Exercise text:
****

Best advice yet... :wink:

Control your variables, or else you are just guessing. Blind squirrels do find nuts, just not very often.
 
Of course I'm callin him a knothed! He ain't helpin me out!
Ana nother thing, I have spent a ton of time on this gun. I ain't new to flint locks. I luv em and am planning on getting another. Its just what am I gonna do with this one, besides use it for a tomatoe stake!
My buddy and I ordered two guns at the same time. His gun came through with a Dehaas barrel. In 54 cal. the ball and patch combo go down the barrel smooth as silk, and using a 70 gr. charge of 3F it hits everything ya shoot it at.
LEonard put a green mountain barrel on mine and it won't hit. Won't shoot, flings balls all over the freakin place and let me tell ya the last time I had a gun that did that, that gun is sittin on the bottom of White's Reservoir. This chil got a bit upset, of course the 6 pt buck had a good laugh!

As I said, I have tried a lot of ball, patch, powder, grease, spit patch, ox yoke, TC lube, the only lube I ain't tried yet is vaseline and other stuff ya mite use in other plkaces besides the smoke pole.
An by the way, there ain't nothin wrong with this chil's language bein a church organist and all. I've heerd worse in church mind ya, I'm a bit cleaner and I ain't so happy, but I'm keepin it clean fer now!

Me and God knows whats goin on in my brain and as long as he's happy with me, I won't worry about callin someone a knothead!
 
I've been using .015 patches and ..490 and .495 balls. The gun likes a dirty barrel. Plain and simple. If you use a .020 patch and 490 or 495 ball ya need a hammer to get it down the bore but it will shoot more accurately first time out then shooting the first five and then getting tack driving accuracy.

The gun has a28.5 inch barrel, full stock, brass fixtures and cherry stock. Sweet looking, fits me like a glove, is light to carry and I bench it every time I am at the range. This morning too, as i am heading to the range with it to see if running the steel wool down the barrel will help or stop it from eating the patches. :nono:

I will mess around with powder today, 2F and 3F. I know the 3F eats patches, where the double F doesn't I'll see if I can find a 3f that I can live with that won't eat patches and of course if it hits the target that would be nice too. I'll let ya know what I did and how it went.
After that I gotta go do some work and make money (for the next flintlock!)
 
If you've tried everything you can and still aren't satisfied, I'd think you got a bad barrel. Can happen anytime, anywhere. I believe it's time to look at that supposition and work out from there.
 
Well today, I found that it will shoot consistently 2 inches low, dead on at 25 yards, swabbing between all shots, using .015 lubed patches, 490 balls and 60 grains of 3F. It totally destroys the patch and if I keep this load I will have to take another eigth of an inch off the front blade to get it where it is tollerable. If it wasn't eating patches it would have its full power and it would be a rightious gun but.......

****

According to the flintlock forum posts, how long is the barrel of the gun that has a full stock, brass fixtures and cherry stock?

Given data:
****

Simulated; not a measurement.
{"formula": "SrB2Br8", "space_group": "C2/c", "property": "Bader charges", "method": {"name": "r²SCAN+rVV10, with Bader's analysis of the density", "program": "our DFT code", "known_error": "In our tests on over 100 crystals, our DFT code's and VASP's mean charges of an element differed by 0.01 e in the median, and by about 0.3 e at most, in perchlorates, where our DFT code's match a calculation with all the electrons."}, "notes": ["A Bader charge is not an oxidation state: in a salt it's usually smaller, and in an alloy it also counts how the atoms share the space.", "Our own script averages the atoms' charges, and gives any maximum of the density on a bond between two like atoms of a non-metal or metalloid to those atoms.", "The remaining notes are on the crystal's structure and ground state.", "The gap of a halide in r²SCAN+rVV10 is typically 25 to 35% too narrow, by our tests."], "values": {"mean_charges_e": {"Sr": 1.6, "B": 1.5, "Br": -0.58}, "mean_basin_volumes_Å3": {"Sr": 19.2, "B": 4.5, "Br": 36.9}}, "structure": {"cell": {"a": 16.561, "b": 9.519, "c": 10.254, "beta": 126.76}, "sites": [["Sr", "4e", 0, 0.0359, 0.25], ["B", "8f", 0.1008, 0.2592, 0.0623], ["Br", "8f", 0.049, 0.1906, 0.5791], ["Br", "8f", 0.1102, 0.4442, -0.0099], ["Br", "8f", 0.1481, 0.2639, 0.2977], ["Br", "8f", 0.1855, 0.1135, 0.0489]], "relaxed_in": "r²SCAN+rVV10", "starting_structure": "a calculated one from the Alexandria database"}, "ground_state": {"method": "r²SCAN+rVV10", "program": "our DFT code", "energy_above_hull_meV_per_atom": 28, "magnetic_order": "none"}, "run_times": {"this_property": ["Our DFT code, r²SCAN+rVV10 single point with Bader charges (22 atoms, 72 k-points): 25 s on 16 vCPUs (Intel Xeon)."]}}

****

Reply to the exercise: 28.5 inches